Interpretation by Lis Haddad
Artist Raphael Escobar is also an educator in contexts of social vulnerability and activates his artistic research as a mediation between marginalized people and the institutions that establish what is socially acceptable. In his work there are no half-truths, nor half-processes. Escobar inserts himself and transits, as he defines himself, as the soccer number 10:
"The number 10 is the midfielder, the one who makes the transition between defense and attack, or attack and defense, circulating in both spaces. The midfielder makes the assists for one side and helps in the defense of the other, and that's the way I see my performance within the field of culture, between its two poles, pulling the street into the institutions and leaking the institutions out."
In 2016 the artist was one of the residents of the 12th Artistic Residency at Red Bull Station, in downtown São Paulo. During this period he developed the work Open Bar in which he made an artisanal distillery inside the institution.
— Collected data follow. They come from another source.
DFT results

Q: What does DFT-r2SCAN give for Zr2CO(110) (C2/c) (top layer ZrO, then O)?
A: The mean in-plane tensile surface stress is 0.8 N/m.

Task: estimate the r²SCAN+rVV10 result for In3Te4(10-14) (R-3m) (top layer Te, then In).
Answer: mean in-plane tensile surface stress 0.5 N/m

Q: What does DFT-r2SCAN give for the (10-11) surface of ScTaN2 (P63/mmc) (ending in half a plane of Sc over Ta)?
A: The mean in-plane tensile surface stress is 1.7 N/m.

Task: estimate the DFT-r2SCAN result for AlY5(100) (P4/mmm) (top layer a half-occupied layer of Y2Al, then 3 Y).
Answer: mean in-plane tensile surface stress 0.7 N/m

Task: estimate the DFT-r2SCAN result for Al5CuS8 thiospinel(110) (top layer S (out of AlS2), then AlS (out of AlS2) and CuAl3S4).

Following the same techniques used by inmates of the Brazilian prison system to produce Maria Louca (as the cachaça produced in these spaces is popularly called) Raphael made 40L of cachaça and through pamphlets advertised to the street population where they could get the drink for free.
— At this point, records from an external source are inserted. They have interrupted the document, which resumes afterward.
DFT results

Y2IrSi2 (space group C2/m), (010) surface, 8.3 Å film by GGA-PBEsol => surface energy per unit area 1.9 J/m2
Fr$_2$NiCl$_6$ (space group Fm$\bar{3}$m), neutral vacant chlorine site, 36-atom supercell, referenced to the pure elements by r2SCAN+rVV10 => E$_f$ 0.6 eV
BaGa2Ge2 (space group P-3m1) by PET-OMAD-S (machine-learned potential) => E$_f$ -0.4 eV atom⁻¹
HfZr$_4$Se$_7$Te$_3$ (space group P3m1), neutral vacant zirconium site (site 4 of 4), 45-site supercell by rev-vdW-DF2 => DOS within ~0.4 eV of E$_F$ 0.378 states/eV per atom
tetragonal SnO, ultrathin sheet, 2-layer stack by r2SCAN+D3(BJ) => conduction band minimum below the vacuum level 3.5 eV; vs lab value: SnO (P4/nmm): electron affinity 3.8 eV (printed film about 4 nm thick, UPS)
Y$_8$SiBi$_3$Te$_4$ (space group R$\bar{3}$m) by MS1 => DOS within ~0.4 eV of E$_F$ 0.345 states/eV per atom
Ir6InAl (space group P4/mmm), Au substituting for Ir (next to 4 In and 8 Ir), 1 in 24 by GGA-PBEsol => DOS within ~0.4 eV of E$_F$ 0.959 states/eV per atom
ZnRe$_2$O$_8$ (space group P$\bar{3}$m1), ultrathin sheet, 1-layer slab by r2SCAN+D3(BJ) => conduction band minimum below the vacuum level 4.7 eV
CaMgSc$_4$O$_8$ (space group R3m), cadmium dopant on a scandium site (4-fold site), 1 out of 16 by r²SCAN => cell parameter a 6.282 Å, lattice constant c 15.59 Å, average distance from the dopant site to its 4 nearest neighbors 2.185 Å, lattice volume change on a per-atom basis 0.919 %
chlorargyrite (AgCl), (001) face, 16.3 Å thin film by DFT-LDA => conduction band minimum below the vacuum level 5.1 eV; vs lab value: AgCl (Fm-3m): electron affinity 3 eV
(100) PdAu$_3$In$_2$ surface (space group C2/m), 12.0 Å thin film by GGA-PBEsol => calculated VBM–CBM gap 0.0 eV
TiRh$_2$Pd (space group P4/mmm), neutral titanium on the palladium site, 32-atom supercell, referenced to the pure elements by GAM => E$_f$ -0.8 eV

The sense of ambiguity that permeates the work is also what captures it. Raphael questions the moral logic of society in relation to street people and drug users and proposes reflection on policies of oppression, exclusion, and restriction of rights and freedoms.
Through a mechanism created by an oppressed group Escobar questions who is socially authorized to occupy the spaces of cultural fruition. By being taken inside the artistic institution, the object assumes the function of a mediating device dissolving, even if momentarily, the social wall, the authorization, of who should remain inside and who should remain outside.